Re: Testing RFC 4646 values in markup languages

Hi Karl,

Karl Dubost wrote:
>
> Le 17 mars 2008 à 17:52, Felix Sasaki a écrit :
>>> In XML, it is a bit tricky, it seems. By XML spec
>>
>> why is it tricky?
>
> mwarf. sent it too quick.
>
> In Extensible Markup Language (XML) 1.0 (Fourth Edition), I read about 
> [language identification][2],
>
>     "A special attribute named xml:lang may be
>     inserted in documents to specify the language
>     used in the contents and attribute values of
>     any element in an XML document.
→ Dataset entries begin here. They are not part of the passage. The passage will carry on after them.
{"formula": "Ba3La", "sg": "P-6m2", "xc": "PBEsol", "volume [Å³ per atom]": 49.2}
{"formula": "CuAgZnGeS4", "sg": "#82", "case": "[110], [001] shear strain component = +2.25%", "xc": "PBEsol", "lowest optical phonon at the zone centre (negative if imaginary) [cm⁻¹]": 57.50}
{"formula": "In2TlAl2Sb5", "sg": "#44", "case": "at p = 1.5 GPa", "xc": "r2SCAN", "lattice constant a [Å]": 4.503, "lattice constant b [Å]": 22.51, "lattice constant c [Å]": 6.342, "density [g/cm³]": 5.666, "mean distance to the nearest neighbour [Å]": 2.712, "shortest distance from Sb to its first shell of neighbours [Å]": 2.645}
{"formula": "Ag3Ga", "sg": "#221", "xc": "PBEsol", "density of states within about 0.2 eV of the Fermi level [states/eV per atom]": 0.309, "mean Fermi velocity [10⁵ m/s]": 11.46}
{"formula": "Sn3MnO", "sg": "#221", "xc": "r2SCAN", "volume [Å³ per atom]": 21.0}
{"formula": "YRhAuCd", "sg": "#47", "xc": "PBEsol", "bulk modulus [GPa]": 119}
{"formula": "Cd5STe4", "sg": "I-4m2", "xc": "r2SCAN", "bulk modulus [GPa]": 44}
{"formula": "Rb2TlRhF6", "sg": "Fm-3m", "xc": "PBEsol", "remark": "without LO-TO splitting", "highest zone-center phonon [cm⁻¹]": 510}
{"formula": "Ta3C2Si", "sg": "#194", "xc": "PET-MAD-S 1.6 (machine-learned potential)", "formation energy [eV per atom]": -0.66}
{"formula": "Sr3Al", "sg": "#123", "xc": "r2SCAN", "density of states within about 0.2 eV of the Fermi level [states/eV per atom]": 0.884, "mean Fermi velocity [10⁵ m/s]": 3.918, "Drude plasma energy (mean over directions) [eV]": 3.432, "Drude plasma energy (in the basal plane) [eV]": 3.214, "Drude plasma energy (along c) [eV]": 3.829, "resistivity times mean free path, ρλ (mean over directions) [10⁻¹⁶ Ω m²]": 20.58}
{"formula": "divanadium pentasulfide", "sg": "#15", "xc": "PBEsol", "calculated band gap [eV]": 0.00}
{"formula": "ScInTe3", "sg": "#36", "xc": "CAM-B3LYP", "calculated smallest direct gap [eV]": 3.679}
{"formula": "BSi2As", "sg": "#122", "case": "+1.5% biaxial strain in (001), no Poisson relaxation", "xc": "B3PW91", "calculated band gap [eV]": 1.12}
{"formula": "Sc4InN5", "sg": "I4/m", "xc": "r2SCAN", "remark": "without LO-TO splitting", "highest zone-center phonon [cm⁻¹]": 560}
{"formula": "BaCu4As2", "sg": "#166", "xc": "r2SCAN", "remark": "without LO-TO splitting", "highest zone-center phonon [cm⁻¹]": 201}
{"formula": "CsCu2BiCl6", "sg": "#148", "case": "-1% strain applied along the [0001] axis", "xc": "r2SCAN", "remark": "without LO-TO splitting", "highest zone-center phonon [cm⁻¹]": 272}
{"formula": "ScInN2", "sg": "#166", "xc": "PBEsol", "lattice constant a [Å]": 3.237, "lattice constant c [Å]": 31.41, "density [g/cm³]": 6.564, "mean distance to the nearest neighbour [Å]": 2.268}
{"formula": "Rb5AuI4", "sg": "I4/mmm", "xc": "PBEsol", "hole mass (harmonic mean over directions) [m_e]": 1.894, "shear modulus (Hill average) [GPa]": 5.22, "Young's modulus (Hill average) [GPa]": 13.53, "elastic constant C11 [GPa]": 17.84, "elastic constant C12 [GPa]": 12.39}
{"formula": "epsilon-Ag3Sn", "sg": "#59", "xc": "HSE06", "calculated band gap [eV]": 0.00, "experiment": "band gap 0 eV (a metal, no gap)"}
{"formula": "Cu2Bi2O2SSe", "sg": "#99", "xc": "rVV10", "lowest optical phonon at the zone centre (negative if imaginary) [cm⁻¹]": 42.43}
{"formula": "Hf3Rh", "sg": "#225", "case": "in the unit cell of Nb3Rh", "xc": "BEEF-vdW", "calculated band gap [eV]": 0.00}
{"formula": "MgMnTeO6", "sg": "P312", "xc": "mBEEF", "remark": "not the ground state", "largest spin moment on one atom [μB]": 2.776}
{"formula": "NaICl2", "sg": "#194", "xc": "MACE-MPA-0 (machine-learned potential)", "formation energy [eV per atom]": -1.14}
{"formula": "GaAlB2As4", "sg": "#38", "xc": "WC", "calculated smallest direct gap [eV]": 0.614}
{"formula": "ZnRuAs", "sg": "#129", "xc": "r2SCAN", "density [g/cm³]": 8.437, "mean distance to the nearest neighbour [Å]": 2.472, "lattice constant a [Å]": 4.145, "lattice constant c [Å]": 5.530, "mean distance from the Zn site to its 10 nearest neighbours [Å]": 2.797}
{"formula": "CdZn3S3Se", "sg": "#156", "xc": "r2SCAN", "lattice constant a [Å]": 3.934, "lattice constant c [Å]": 12.98, "density [g/cm³]": 4.618, "mean distance to the nearest neighbour [Å]": 2.376}
{"formula": "Ga4AlAs3Sb2", "sg": "#160", "case": "under biaxial strain of +1.2% in the (10-10) plane", "xc": "PET-OMAD-S+D3(BJ) (machine-learned potential)", "lowest optical phonon at the zone centre (negative if imaginary) [cm⁻¹]": 33.63}
{"formula": "Sr2PdH4", "sg": "#139", "case": "in the unit cell of Ba2PdH4", "xc": "HSE06", "calculated band gap [eV]": 1.22}
{"formula": "ZrTi2Pt3Si3", "sg": "#156", "xc": "PBEsol", "hole mass (harmonic mean over directions) [m_e]": 0.672, "shear modulus (Hill average) [GPa]": 70.72, "Young's modulus (Hill average) [GPa]": 186.9, "elastic constant C11 [GPa]": 281.7, "elastic constant C12 [GPa]": 125.9}
{"formula": "Pt5AlSn", "sg": "#123", "xc": "PET-OMat-S (machine-learned potential)", "remark": "without LO-TO splitting", "highest zone-center phonon [cm⁻¹]": 221}
{"formula": "Ba3RhO6", "sg": "#12", "xc": "HSE12s", "remark": "not the ground state", "magnetic moment [μB per atom]": 0.30}
{"formula": "RbSr2O6At", "sg": "R-3", "xc": "LDA", "volume [Å³ per atom]": 16.9}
First-principles data

LDA predicts that Co2Al3 (I4/mmm, #139) has a net magnetization of 0.19 μ_B/atom.
HSE06 gives a U2Ru2Sn(100) slab (P4/mbm, #127) (film 3.7 angstroms in thickness) a theoretical E_gap of 0.00 eV.
HSE06 gives the (110) surface of La2YNi (P4mm) (9.8 Å film) (remark: doubtful) an electronic density of states near the Fermi level (within about 0.2 eV) of 0.837 states/eV per atom.
HISS gives Sn3Si7 (Imm2) an electronic density of states near the Fermi level (within about 0.4 eV) of 0.044 states/eV per atom.
r2SCAN+SOC predicts that a Ca2PdIn(110) slab (P4/mmm, #123) (film 5.0 angstroms in thickness) has an electronic density of states near the Fermi level (within about 0.2 eV) of 0.423 states/eV per atom.
LDA predicts that a neutral Ga antisite on the Sb site (GaSb) (site 6 of 7) in In3Ga3AlSb7 (Cm, #8) (42-atom cell, chemical potentials of the pure elements) (remark: doubtful: it includes the strain energy of another functional's geometry) has a formation energy of 1.17 eV.
r2SCAN gives Ti-site Sn (SnTi) (site 2 of 3) in TiTaO4 (Cmm2, #35) (1 out of 6) a substitution energy E_sub of 5.35 eV.
HSE12s predicts that a BiInSe3(010) slab (Pnma, #62) (film 4.1 angstroms in thickness) has a valence band maximum below the vacuum level of 6.63 eV.
HSE03 predicts that a W3Al8(100) slab (C2/m, #12) (film 13.4 angstroms in thickness) has a work function φ of 4.13 eV.
r2SCAN gives P substituting for O in α-PbO2 (Pbcn) (1 in 16) a substitution energy E_sub of 1.96 eV.
HSE06 predicts that a neutral Ag monovacancy (VAg) in Sc4Au2AgGa (R-3m, #166) (supercell of 32 atoms) has an electronic density of states near the Fermi level (within about 0.4 eV) of 0.521 states/eV per atom.
evGW0@r2SCAN predicts that CdAlSbTe (R3m) has a theoretical widest DOS gap near the Fermi level EF of 1.818 eV and a theoretical ε(lowest unoccupied) − ε(highest occupied) of 1.818 eV.
r2SCAN gives a neutral Ti antisite on the Ga site (TiGa) in Ti5Ga2C3 (R-3m, #166) (supercell of 40 atoms) an electronic density of states near the Fermi level (within about 0.4 eV) of 0.396 states/eV per atom.
r2SCAN gives CaTi2N3 (Immm, #71) an electronic density of states near the Fermi level (within about 0.2 eV) of 0.381 states/eV per atom.
PBEsol predicts that Si-site Cd (CdSi) (site 2 of 2) in iron disilicide (Cmce, #64) (doped with 6.25% cadmium) (remark: doubtful: the moment doesn't fit the electron count, so bands are partly filled on this k-mesh) has a net μ_spin per cell of 0.787 Bohr magnetons and a largest local spin magnetic moment μ_spin of 0.284 Bohr magnetons.
r2SCAN predicts that In substituting for Sn in AuSnSb2 (I-42d) (1 in 8) has a substitution energy E_sub of -0.06 eV.
PBEsol predicts that a neutral Fe vacancy (site 2 of 3) in Mn3Fe3Ga2 (Pmmm) (32-atom cell) has an average outward movement of the atoms coordinating the defect site of -0.023 Å and a largest host-atom relaxation distance of 0.078 Å.
SCAN predicts that the (010) surface of AcLaS4 (Cm) (5.2 Å film) has a conduction band minimum below the vacuum level of 2.40 eV.
PBEsol predicts that a neutral Mo monovacancy (VMo) in Mo2Ru3Si3Ge2 (P2/m, #10) (30-atom cell, chemical potentials of the pure elements) (remark: doubtful: this method may have relaxed the cell to another structure than the given one) has a formation energy of 0.85 eV.
PBEsol predicts that a neutral As monovacancy (VAs) (next to 2 As and 1 Pd) in Ca3Pd2As4 (C2/m, #12) (36-atom cell, chemical potentials of the pure elements) has a formation energy of 1.11 eV.
LDA predicts that a sheet of SnMoSe4 (Cm) (4 layers) has an electronic density of states near the Fermi level (within about 0.2 eV) of 0.453 states/eV per atom.
r2SCAN predicts that F-site S (SF) (next to 1 Sn) in Rb2PbSnF6 (R3, #146) (1 out of 24) (remark: doubtful: a missing or small moment may come from starting with too little spin, or none) has a substitution energy E_sub of 3.60 eV.
r2SCAN gives a neutral Mg antisite on the Al site (MgAl) in Mg3Y3Pt2Al (P31m, #157) (supercell of 54 atoms) an electronic density of states near the Fermi level (within about 0.4 eV) of 0.656 states/eV per atom.
HSE06 gives TaFeB (P-62m) a theoretical E_gap of 0.00 eV.
r2SCAN gives a neutral Nb interstitial in SnZrNb2S8 (P2/m) (24-atom cell, from the pure elements) (remark: doubtful: it includes the strain energy of another functional's geometry) a formation energy of -1.49 eV.
HISS gives In2VO5 (Cmcm, #63) a largest local spin magnetic moment μ_spin of 0.854 Bohr magnetons.
HSE06 predicts that a SrPdTe(11-20) slab (P-6m2, #187) (film 6.9 angstroms in thickness) (remark: doubtful: it includes the strain energy of another functional's geometry) has a specific surface energy of 0.67 J m⁻².
PBEsol+DMFT predicts that a CaNi4Sb2(100) slab (I4/mcm, #140) (film 7.6 angstroms in thickness) has a theoretical E_gap of 0.00 eV.
PBEsol gives a Ca3Ni4In4(001) slab (I-43m, #217) (film 3.8 angstroms in thickness) an electronic density of states near the Fermi level (within about 0.2 eV) of 0.781 states/eV per atom.
SG4 predicts that a Pt3SSe3Te2(010) slab (Cm, #8) (film 7.8 angstroms in thickness) has a work function φ of 4.95 eV.
In the lab, bulk Si (4-layer polytype, P63/mmc) shows a band gap of 1.2 eV (optical transmission). HSE06 predicts that a hexagonal diamond silicon(10-11) slab (7.3-Å-thick slab passivated with hydrogen) has a theoretical E_gap of 1.70 eV.
r2SCAN predicts that LaPd5Al2 (I4/mmm) has a lattice constant a of 4.188 Å and a c-axis length of 15.07 Å.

{"formula": "Zr5Sb3As", "sg": "P6_3/mcm", "case": "element: Sb", "xc": "PBEsol, harmonic", "lowest zone-centre optic phonon wavenumber calculated with PBEsol (negative when imaginary) [1/cm]": 82, "highest Γ-point phonon frequency without LO-TO splitting (PBEsol) [1/cm]": 273, "minimum phonon wavenumber over wave vectors that double the unit cell (DFT-PBEsol, negative when imaginary) [1/cm]": 56, "largest imaginary phonon frequency from PBEsol (shown as negative, 0 if none) [1/cm]": 0, "ω_max (PBEsol phonons) [1/cm]": 273, "mean vibrational frequency calculated with the PBEsol functional [1/cm]": 153}
{"formula": "Rb2IrN2", "sg": "P-3m1", "xc": "PBEsol, harmonic", "lowest zone-centre optic phonon wavenumber calculated with PBEsol (negative when imaginary) [1/cm]": 37, "highest Γ-point phonon frequency without LO-TO splitting (PBEsol) [1/cm]": 1689, "minimum phonon wavenumber over wave vectors that double the unit cell (DFT-PBEsol, negative when imaginary) [1/cm]": -15, "largest imaginary phonon frequency from PBEsol (shown as negative, 0 if none) [1/cm]": -15, "ω_max (PBEsol phonons) [1/cm]": 1694}
{"formula": "SrIr4Ge2", "sg": "P42/mnm", "case": "element: Ge", "xc": "PBEsol, harmonic", "lowest zone-centre optic phonon wavenumber calculated with PBEsol (negative when imaginary) [1/cm]": 69, "highest Γ-point phonon frequency without LO-TO splitting (PBEsol) [1/cm]": 245, "minimum phonon wavenumber over wave vectors that double the unit cell (DFT-PBEsol, negative when imaginary) [1/cm]": 42, "largest imaginary phonon frequency from PBEsol (shown as negative, 0 if none) [1/cm]": 0, "ω_max (PBEsol phonons) [1/cm]": 248, "mean vibrational frequency calculated with the PBEsol functional [1/cm]": 154}
{"formula": "ThCr2Si2-type BaPd2As2", "sg": "I4/mmm", "case": "element: Ba", "xc": "PBEsol, harmonic", "lowest zone-centre optic phonon wavenumber calculated with PBEsol (negative when imaginary) [1/cm]": -31, "highest Γ-point phonon frequency without LO-TO splitting (PBEsol) [1/cm]": 181, "minimum phonon wavenumber over wave vectors that double the unit cell (DFT-PBEsol, negative when imaginary) [1/cm]": -11, "largest imaginary phonon frequency from PBEsol (shown as negative, 0 if none) [1/cm]": -31, "ω_max (PBEsol phonons) [1/cm]": 181}
{"formula": "orthorhombic LaYO3", "xc": "PBEsol, harmonic", "lowest zone-centre optic phonon wavenumber calculated with PBEsol (negative when imaginary) [1/cm]": 62, "highest Γ-point phonon frequency without LO-TO splitting (PBEsol) [1/cm]": 604, "minimum phonon wavenumber over wave vectors that double the unit cell (DFT-PBEsol, negative when imaginary) [1/cm]": -28, "largest imaginary phonon frequency from PBEsol (shown as negative, 0 if none) [1/cm]": -28, "ω_max (PBEsol phonons) [1/cm]": 604}
{"formula": "LuNbC2", "sg": "R-3m", "xc": "PBEsol, harmonic", "lowest zone-centre optic phonon wavenumber calculated with PBEsol (negative when imaginary) [1/cm]": 151, "highest Γ-point phonon frequency without LO-TO splitting (PBEsol) [1/cm]": 670, "minimum phonon wavenumber over wave vectors that double the unit cell (DFT-PBEsol, negative when imaginary) [1/cm]": 108, "largest imaginary phonon frequency from PBEsol (shown as negative, 0 if none) [1/cm]": 0, "ω_max (PBEsol phonons) [1/cm]": 670, "mean vibrational frequency calculated with the PBEsol functional [1/cm]": 361}
{"formula": "ilmenite-type CuVO3", "sg": "R-3", "xc": "PBEsol, harmonic", "lowest zone-centre optic phonon wavenumber calculated with PBEsol (negative when imaginary) [1/cm]": 123, "highest Γ-point phonon frequency without LO-TO splitting (PBEsol) [1/cm]": 693, "minimum phonon wavenumber over wave vectors that double the unit cell (DFT-PBEsol, negative when imaginary) [1/cm]": 51, "largest imaginary phonon frequency from PBEsol (shown as negative, 0 if none) [1/cm]": 0, "ω_max (PBEsol phonons) [1/cm]": 716, "mean vibrational frequency calculated with the PBEsol functional [1/cm]": 347}
{"formula": "Sc3SeS2", "sg": "Immm", "xc": "PBEsol, harmonic", "lowest zone-centre optic phonon wavenumber calculated with PBEsol (negative when imaginary) [1/cm]": 81, "highest Γ-point phonon frequency without LO-TO splitting (PBEsol) [1/cm]": 336, "minimum phonon wavenumber over wave vectors that double the unit cell (DFT-PBEsol, negative when imaginary) [1/cm]": 52, "largest imaginary phonon frequency from PBEsol (shown as negative, 0 if none) [1/cm]": 0, "ω_max (PBEsol phonons) [1/cm]": 336, "mean vibrational frequency calculated with the PBEsol functional [1/cm]": 203}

In valid
>     documents, this attribute, like any other,
>     MUST be declared if it is used."
>
> Initially I thought that any vocabulary could have xml:lang anywhere 
> but the rule seems to be a bit more refined.
>
> 1. It can be on any elements.
> 2. For documents meant to be validated, it MUST be declared (schemas, 
> dtd?)

"MUST be declared" depends on the schema language, see
http://www.w3.org/International/questions/qa-when-xmllang :
      XML DTDs require that any element that uses xml:lang as an 
attribute must declare it in the DTD
      XML Schema requires that the xml namespace be declared and 
imported before using xml:lang (and other xml namespace values)
      RELAX NG predeclares the xml namespace, as in XML, so no 
additional declaration is needed.
Since HTML 5 refers to XML itself, not XML Schema / RELAX NG, I would 
say only the XML DTD case applies here.

>
> I see later on in Attribute-list declaration:
>
>     "At user option, an XML processor MAY issue
>     a warning if attributes are declared for an
>     element type not itself declared, but this
>     is not an error. The Name in the AttDef rule
>     is the name of the attribute."
>
> in HTML 5 spec the xml:lang is [defined][4] by 3.4.3. The lang (HTML 
> only) and xml:lang (XML only) attributes
>
>     "The xml:lang  attribute is defined in XML. [XML]"
>
> It is part of the global attributes definition
>
>     "The following attributes are common to and may
>     be specified on all HTML elements (even those
>     not defined in this specification):"
>
>
> which is not following what HTML 4.01 was doing before.
>
>     lang     on All elements but APPLET, BASE,
>     BASEFONT, BR, FRAME, FRAMESET, IFRAME, PARAM, SCRIPT

HTML 4.01  is talking about the lang attribute, but not xml:lang. So I 
think the above statement "The following attributes are common ..." does 
not contradict HTML 4.01. . However, it may make sense to align the 
behavior of lang and xml:lang: that is, to change the requirements for 
lang and let it appear at any element, or to change the requirements for 
xml:lang so that it may not appear on APPLET, BASE etc. That looks like 
a question for the HTML and i18n core WGs, and after it is decided it 
would be a question for the conformance checker. What do you think?


>
>
> html5 served as application/xhtml+xml
>
> <html xmlns="http://www.w3.org/1999/xhtml">
>  <head> <title>example of xhtml</title> </head>
>  <body>
>     <p>foo <br xml:lang="en"/> bar</p>
>  </body>
> </html>
>
>
> What a Conformance checker should do here?

it should implement the currently different requirements for lang and 
xml:lang and not complain, or - if the HTML WG / i18n folks agree on 
changing the xml:lang behavior as described above - it should complain.

Felix

Received on Tuesday, 18 March 2008 07:48:35 UTC